I wasn’t as confident as you might think, as the ball of hash in its rough tinfoil wrapping had gotten stuck in my throat. I had a vision of coughing and a spit covered ball of hash bouncing off of the cops face. It became evident that although it was stuck it was going to stay where it was for the time being. My buddies were dumbfounded that the cop didn’t find the hash in my pockets. They finished searching me and Tommy, and eventually the rest of the apartment while we sat there trying to look very innocent. The only thing that they managed to find was the aspirin container. They told Gregg that he would have to go to the station on Monday and fill out some forms. You could tell that they were pretty disappointed. I guess they thought that they were going to nab public enemy number one and all they got was an aspirin container and some university students drinking tea. Bummer!

I was pretty happy right about now, because we weren’t dead, the cops were leaving and I would be able to cough up some hash for us to smoke. I would become a cult hero! Well, I would have been if the hash hadn’t chosen this moment to slide down my throat.
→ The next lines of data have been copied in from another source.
Al3GaPAsSb2 [Amm2] was studied in r2SCAN+D4, where its mean electron effective mass equals 0.14 m_e.
Within DFT-PBEsol, ordered Cs0.5Rb0.5NaSe [P4mm] is found to have a mean electron effective mass of 0.24 m_e.
BaPtSe6 [P-1] was studied in MS2 (remark: doubtful), where its mean electron effective mass equals 0.50 m_e.
Within r2SCAN+SOC, MgCd2BeSSe3 [Pm] is found to have a mean electron effective mass of 0.18 m_e.
SrZnNBr [R-3m] was studied in r2SCAN+D3(BJ), where its mean electron effective mass equals 0.20 m_e.
CaLa2O4 [Fd-3m] was studied in r2SCAN+D3(BJ), where its mean electron effective mass equals 0.89 m_e.
ordered Sc0.2Ga0.4Al0.4N [R3m] was studied in AM05, where its mean electron effective mass equals 0.24 m_e.
Mg3SSe2 [P3m1] was studied in DFT-PBEsol, where its mean electron effective mass equals 0.21 m_e.
Zn2Al2O5 [Ima2] was studied in r2SCAN+D3(BJ), where its mean electron effective mass equals 0.34 m_e.
Within OFR2, RbKAuAs [Amm2] is found to have a mean electron effective mass of 0.32 m_e.
Within DFT-r2SCAN, ordered SrSe0.75Te0.25 [I4/mmm] (remark: doubtful) is found to have a mean electron effective mass of 0.38 m_e.
YTaN2O [Fmm2] was studied in TASK, where its mean electron effective mass equals 0.47 m_e.
Within r2SCAN+SOC, LuScS2F2 [Imma] is found to have a mean electron effective mass of 0.47 m_e.
ordered Zn0.5Cd0.5I2 [P2221] was studied in DFT-r2SCAN, where its mean electron effective mass equals 0.39 m_e.
K4AgCl5 [R-3m] was studied in r2SCAN+D3(BJ)-ATM, where its mean electron effective mass equals 0.65 m_e.
InGaS2Se [Cm] was studied in DFT-PBEsol (remark: doubtful: the gap is so narrow that the bands may be inverted), where its mean electron effective mass equals 0.14 m_e.
Within HLE17, Pb3ZnSTe3 [R3m] is found to have a mean electron effective mass of 0.20 m_e.
Cs2KH6N3 [Cm] was studied in mTASK, where its mean electron effective mass equals 0.51 m_e.
lithium orthoniobate [Imm2] was studied in DFT-r2SCAN, where its mean electron effective mass equals 0.70 m_e.
Within DFT-r2SCAN, ordered Sr0.8Ba0.2O [I4/mmm] (remark: doubtful) is found to have a mean electron effective mass of 0.53 m_e.
phosphorus pentaselenide [Fdd2] was studied in DFT-PBEsol, where its mean electron effective mass equals 0.58 m_e.
Sr2PCl [R-3m] was studied in optB88-vdW, where its mean electron effective mass equals 0.30 m_e.
ordered AgBr0.25Cl0.75 [Amm2] was studied in DFT (LDA), where its mean electron effective mass equals 0.22 m_e.
Within DFT-PBEsol, ordered In1.25Ga0.25Al0.5O3 [P1] is found to have a mean electron effective mass of 0.22 m_e.
CsKAuBi [Ama2] was studied in DFT-PBEsol, where its mean electron effective mass equals 0.21 m_e.
Within DFT-PBEsol, YGaO3 [Pcca] is found to have a mean electron effective mass of 0.37 m_e.
Within DFT-r2SCAN, Sn7PbO12 [P1] is found to have a mean electron effective mass of 0.97 m_e.
Within TASK, GaScGe2O7 [C2] is found to have a mean electron effective mass of 0.44 m_e.
Within DFT-PBEsol, CuNb2O6 [P-1] (remark: not the ground state; doubtful) is found to have a mean electron effective mass of 2.17 m_e.
FrZnI3 [P63/mmc] was studied in optB88-vdW, where its mean electron effective mass equals 0.60 m_e.
Na2BaSrP2 [P-4m2] was studied in DFT-r2SCAN, where its mean electron effective mass equals 0.25 m_e.
Within r2SCAN+rVV10, ordered Hg0.2Zn0.8S0.2Se0.8 [I-4m2] is found to have a mean electron effective mass of 0.11 m_e.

I explained what happened to the guys and we were all grateful for what had to be divine intervention. What had happened to Gregg’s brother’s stash? Oh well!

You know, I was a poor student in more ways than one, and I didn’t have so much money that I could afford to flush the cost of that hash down the toilet. For the next couple of days I had to do some “fishing” and eventually I found what was lost. It had been wrapped pretty well and of course I cleaned it off, but I couldn’t bring myself to use it knowing where it had been. I carried it around for a while, thinking that time heals all wounds and eventually I could forget where it came from. Nope, I couldn’t do it.

I was beginning to think that I would have to just toss it out when a virtual stranger came up to me and asked if I had any dope to sell. I looked at him and smiled.

“This is your lucky day son, it just so happens that I have a piece of hash and you just have to believe me when I tell you that it is real…good…shit!”